Professor Nationally Recognized by Sierra Club

Brevard College students walking past bell tower

On September 12, the Sierra Club will honor Brevard College Professor Jim Reynolds at the Marines’ Memorial Club in San Francisco, California. Reynolds, a professor of Geology at the College, received the Club’s 2015 Special Achievement Award for his role in urging Brevard College to commit to divesting its endowment from fossil fuels by 2018.

Reynolds, who said he was deeply honored by the award, was the faculty leader behind the student-led campaign and worked closely with students to ask the Board of Trustees to consider divestment. With Reynolds’ help, Brevard College became the first school in the Southeast to commit to divesting from fossil fuels.

“He inspired our student body to take action for what we believe in, and personally that’s a lesson I’ll take with me for the rest of my life,” said Emily Crowley, president of BC Greens, the College’s environmental club.

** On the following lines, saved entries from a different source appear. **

Output of a DFT surrogate for possibly hypothetical materials (not first-principles results):

When Fe/Pd site exchange in LuPd<sub>4</sub>Fe<sub>8</sub> (I4/mmm) (charge: 0) is calculated with ML-DFT (r2SCAN), the defect formation energy E<sub>form</sub> of a closely spaced antisite pair is 0.1 eV.

We ran ML-HSE06 with spin-orbit coupling where it matters, averaged at 300 K, over all directions on Ca<sub>2</sub>SeS (I-42d) and found that its direction-averaged hole mass from HSE06 is 2.1 m_0.

We ran ML-DFT (r2SCAN) on FeTa<sub>3</sub>Pt<sub>4</sub> (Im-3m) and found that its shear modulus μ is 94 GPa.

When the (001) surface of C13H6S12 (P-1) (from the bulk band edges) is calculated with ML-DFT (r2SCAN), the ionization energy is 5.1 eV.

When Na<sub>2</sub>Bi<sub>2</sub>O<sub>5</sub> (P4<sub>2</sub>/mmc) is calculated with ML-r²SCAN+U, the shear modulus μ is 35 GPa.

We ran ML-hybrid DFT (HSE06) on the (011) surface of RuIn(PO4)2 (P21/m) (from the bulk band edges) and found that its ionization energy is 7.8 eV.

When C14H18Br4GeN2 (C2/m) is calculated with ML-hybrid DFT (HSE06), the high-frequency relative permittivity is 3.1.

We ran ML-r²SCAN+rVV10 with HSE06 band edges on monolayer SnSe on Tl(0001) (remark: this method failed a lab check) and found that its Φ<sub>Bn</sub> is 0.5 eV.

# Estimates from a network trained on simulations for real and hypothetical materials (not simulated directly)

With ML-RPBE, we obtain for the (0001) surface of MoSb2 in P6222 an adsorption energy of OH calculated with the RPBE functional of -0.23 eV.
Calculations on the (111) surface of Sr3Zr2O7 in P2/c with an ML model of the study of adsorption in HSE06+D4 (starting from r2SCAN's structures) yield a H adsorption energy (HSE06+D4) of 0.69 eV.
Machine-learning estimates for possibly hypothetical materials (not calculations).

When Sr$_{10}$N$_5$Br$_4$Cl (space group P1) is calculated with ML-DD-r2SCANH with spin-orbit coupling, the estimated VBM–CBM gap is 3.32 eV.
We ran ML-HSEsol on Mg$_8$Ba$_8$OTe$_8$S$_7$ (space group P1) and found that its estimated VBM–CBM gap is 2.70 eV.
When Ba$_4$(AlO$_3$)$_2$(O$_2$) (space group P$\bar{1}$) is calculated with ML-HSE, the estimated VBM–CBM gap is 4.83 eV.
When CoAlO$_2$ (space group C2/m) is calculated with ML-HSE, the estimated VBM–CBM gap is 1.64 eV.
When NaAg$_2$CrCl$_6$ (space group C2/c) is calculated with ML-HSE, the estimated VBM–CBM gap is 3.14 eV.
When Ag$_2$ScNdSe$_4$ (space group I$\bar{4}$) is calculated with ML-HSE (remark: 4f levels left out), the estimated VBM–CBM gap is 2.40 eV.
When Ba6Si5Se15F (space group C2221) is calculated with ML-HSE, the estimated VBM–CBM gap is 0.62 eV.
We ran ML-HSE on Cu$_{13}$CrSi$_3$Te$_{16}$ (space group P$\bar{4}$3n) and found that its estimated VBM–CBM gap is 0.00 eV.
We ran ML-HSE06 with spin-orbit coupling on Ca$_2$HfO$_4$ (space group Pmc2$_1$) and found that its estimated VBM–CBM gap is 5.58 eV.
When TmMoO$_4$F (space group C2/m) is calculated with ML-GW (G0W0 from r2SCAN) (remark: 4f levels left out), the estimated VBM–CBM gap is 6.63 eV.
When Y$_4$SbAs$_2$P (space group P2/m) is calculated with ML-HSE, the estimated VBM–CBM gap is 0.00 eV.
We ran ML-HSE on inverse spinel CdIn$_2$S$_4$ (space group Imma) and found that its estimated VBM–CBM gap is 1.25 eV.
We ran ML-HSE on Mn$_4$Cr$_3$PdF$_{20}$ (space group C2/c) and found that its estimated VBM–CBM gap is 2.42 eV.
We ran ML-HSE on AlTl$_2$PSe$_2$S$_3$ (space group P$\bar{1}$) and found that its estimated VBM–CBM gap is 2.44 eV.
We ran ML-G0W0 with spin-orbit coupling on YLa$_3$O$_6$ (space group P2$_1$/m) and found that its estimated VBM–CBM gap is 4.86 eV.
We ran ML-HSE on Y$_2$Ru$_3$Ga (space group P6$_3$/mmc) and found that its estimated VBM–CBM gap is 0.00 eV.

## BaPdTeS6 (space group P312)
ML-r2SCAN results
largest longitudinal g: 41 mV m/N

## ordered W0.75Mo0.25Se1.5S0.5 (space group P3m1, #156)
ML-r²SCAN+rVV10 and r²SCAN results
largest longitudinal g: 3 mV m/N

## KIO2F2 (space group Pca21)
ML-r2SCAN results
largest longitudinal g: 324 mV m/N

## ordered Cu3Ta0.5Nb0.5O4 (space group P-4m2, #115)
ML-r2SCAN results
largest longitudinal g: 48 mV m/N

## CsBaP3O9 (space group R3m, #160)
ML-r2SCAN results
largest longitudinal g: 59 mV m/N

## ordered Cd0.25Zn0.75S (space group P-43m, #215)
ML-r2SCAN results
largest longitudinal g: 31 mV m/N

## Cs2K4PdSe4 (space group P63mc)
ML-r²SCAN+rVV10 and HSE06 results
largest longitudinal g: 113 mV m/N

## Ba2CdHgBiSbSe (space group I4mm, #107)
ML-r²SCAN+rVV10 and r²SCAN results
largest longitudinal g: 23 mV m/N

## Co3SrN2F2 (space group Cm)
ML-r2SCAN results
largest longitudinal g: 64 mV m/N

## TiVCo2SnBi (space group P-4m2, #115)
ML-r2SCAN results
largest longitudinal g: 51 mV m/N

## Ba5In4O4S7 (space group Imm2)
ML-r²SCAN+rVV10 and r²SCAN results
largest longitudinal g: 74 mV m/N

## Be2SiON2 (space group C2)
ML-r2SCAN results
largest longitudinal g: 8 mV m/N

## KNbGa2O6 (space group Pmn2_1, #31)
ML-r2SCAN results
largest longitudinal g: 64 mV m/N

## Li(H3PO4)(HSeO4) (space group P2_1, #4)
ML-r²SCAN+rVV10 and r²SCAN results
largest longitudinal g: 160 mV m/N

## Ca3C3Se (space group P-6m2)
ML-r2SCAN results
largest longitudinal g: 113 mV m/N

## LiIn3P2Se2 (space group P-4m2, #115)
ML-r²SCAN+rVV10 and r²SCAN results
largest longitudinal g: 27 mV m/N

# Learned estimates of DFT results for possibly hypothetical materials

the interface between Cu3Au(111) and SnO2-terminated BaSnO3(001) was studied in ML-r²SCAN+rVV10 (remark: this method failed a lab check), where its work of separation (WoS) equals 1.5 J/m^2.
the interface between Zr(0001) and Ta-terminated TaB2(0001) was studied in ML-r²SCAN+rVV10 (remark: this method failed a lab check), where its work of separation (WoS) equals 4.6 J/m^2.
Ag(001) on Y2O3(110) (bixbyite structure) was studied in ML-r²SCAN+rVV10 (remark: this method failed a lab check), where its work of separation (WoS) equals 0.9 J/m^2.
Within ML-r²SCAN+rVV10, the interface between Re(0001) and Ta2Si(101) (remark: this method failed a lab check) is found to have a work of separation (WoS) of 5.0 J/m^2.
the interface between V(110) and TiC(001) was studied in ML-r²SCAN+rVV10 (remark: this method failed a lab check), where its work of separation (WoS) equals 4.2 J/m^2.
Within ML-r²SCAN+rVV10, the interface between Pd(111) and MoO2(−101) (remark: this method failed a lab check) is found to have a work of separation (WoS) of 1.4 J/m^2.
Within ML-r²SCAN+rVV10, the interface between Os(0001) and Al-terminated Ti2AlN(0001) (remark: this method failed a lab check) is found to have a work of separation (WoS) of 4.8 J/m^2.
Within ML-r²SCAN+rVV10, the interface between CuZn(110) and CaTiO3(001) (remark: this method failed a lab check) is found to have a work of separation (WoS) of 0.9 J/m^2.
Within ML-r²SCAN+rVV10, the interface between RuAl(110) and rock salt-type TaN(110) (remark: this method failed a lab check) is found to have a work of separation (WoS) of 4.1 J/m^2.
Within ML-r²SCAN+rVV10, Pt(001) on TaN(001) (rock salt structure) (remark: this method failed a lab check) is found to have a work of separation (WoS) of 4.3 J/m^2.
Within ML-r²SCAN+rVV10, the interface between Sn(100) and B-terminated TiB2(0001) (remark: this method failed a lab check) is found to have a work of separation (WoS) of 2.3 J/m^2.
the interface between Pd(111) and TiB(210) was studied in ML-r²SCAN+rVV10 (remark: this method failed a lab check), where its work of separation (WoS) equals 4.6 J/m^2.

Rb4Th2P6Se18 (No. 2), arsenic incorporated on the selenium sublattice (As_Se) by ML-HSE06 (remark: further charges may be stable) => (+1/0) level relative to the valence band maximum 0.8 eV
CaSeO4 (I41/a), interstitial Li by ML-HSE06 (remark: further charges may be stable) => (+1/0) level relative to the valence band maximum 4.5 eV
CeOF2 (No. 29), native fluorine interstitial (F_i) by ML-r²SCAN+rVV10 with HSE06 band edges (remark: further charges may be stable) => (+1/0) level relative to the valence band maximum 1.1 eV
W2Zn2SrBa3O12 (No. 160), lanthanum incorporated on the strontium sublattice (La_Sr) by ML-r²SCAN with HSE06 band edges (remark: further charges may be stable) => (+1/0) level relative to the valence band maximum 3.9 eV
scandium orthoarsenate (No. 141), native oxygen interstitial (O_i) by ML-DD-RSH-CAM (remark: further charges may be stable) => (+1/0) level relative to the valence band maximum 2.5 eV
lead monosulfide (No. 225), chlorine incorporated on the sulfur sublattice (Cl_S) by ML-r²SCAN+rVV10 with HSE06 band edges (remark: further charges may be stable) => (+1/0) level relative to the valence band maximum 0.8 eV
RuPS (No. 14), chlorine incorporated on the sulfur sublattice (Cl_S) by ML-r²SCAN with HSE06 band edges (remark: further charges may be stable) => (+1/0) level relative to the valence band maximum 0.7 eV
SeO3 (R-3c), Cl on O's site by ML-r²SCAN with HSE06 band edges (remark: further charges may be stable) => (+1/0) level relative to the valence band maximum 2.4 eV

Estimates, from a fitted model

compound | ML-estimated bulk modulus [GPa]
Rh$_7$Ga$_{16}$Hf$_6$ is 152
AlCa$_2$KH$_8$ is 36.5
Cu2MnSbO6 is 140
In$_4$MnCaSi$_3$O$_{15}$ is 166
InHoSe$_3$ is 40.4
Ta$_{0.51}$W$_{0.49}$B is 339
Ta$_3$Rb$_4$S$_{14}$ is 16.2
RbEuCo$_4$As$_4$ is 46.9
Co$_3$Hf$_2$K$_2$SiF$_{20}$ is 47.7
Ge13P4Sr3 is 53
Ca$_{0.75}$Lu$_{0.25}$Pd$_2$ is 114
LiOs2 is 216
SbGe is 40.8
Nd$_3$PPbO$_8$ is 107
Mg2Al10S17 is 80
NdH₂Br is 39.7
Zn$_{0.86}$Fe$_{0.14}$Se is 60
Zr3TiSn2C2 is 145
Mg$_{0.5}$Fe$_{0.5}$O is 153
CaFeCoAs₂ is 60
Mg$_{0.12}$Fe$_{0.88}$O is 159
Fe$_8$Pt$_3$Ho is 159
TaCoSn$_{0.5}$Si$_{0.5}$ is 179
Tb$_6$Ba$_6$GeTe$_{12}$S$_5$ is 39.2
MoC2 is 351
Nb$_2$MgCu$_3$O$_9$ is 106
Bi2Mo14Se (P42/mnm) is 200
LuSi6 (Pm-3m) is 92
SnCr$_2$Br$_8$ is 16.2
Pt$_{10}$Ir$_{12}$Cr$_9$Al$_9$ is 251
CdGa1.7In0.3Se4 is 40.9
La$_2$Rb$_9$I$_{12}$Cl$_3$ is 12.0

Reynolds first introduced the idea of divestment to students and faculty in the fall of 2013, and the BC Greens decided to make it a top priority. With Reynolds’ assistance, the club started a petition and received more than 400 student and faculty signatures.

After a sit-in at the school library to raise awareness for divestment, President David Joyce offered to let the students present their proposal to the Brevard College Board of Trustees. On Feb. 13, 2015, the Board voted “yes” to divest by the year 2018.

In his written nomination of Reynolds, Steve Copulsky, chair of the North Carolina Sierra Club Chapter, praised Reynolds for “his encouragement and support for student activism and for the leadership and passion that he demonstrated in accomplishing an important environmental goal.”
The Sierra Club is a national grassroots environmental organization with more than two million members and supporters. The Special Achievement Award honors an individual Sierra Club member, committee, group or chapter for a single act of particular importance dedicated to conservation or to the Club, according to the organization’s website. Up to three may be awarded annually.
“There is no issue that (Reynolds) is afraid to talk about or fight for,” said student Jamie Ellisor. “He highly deserves this award because of the work that he did for Brevard College on divestment “Without (Reynolds), the College would probably still be trying to achieve this task.”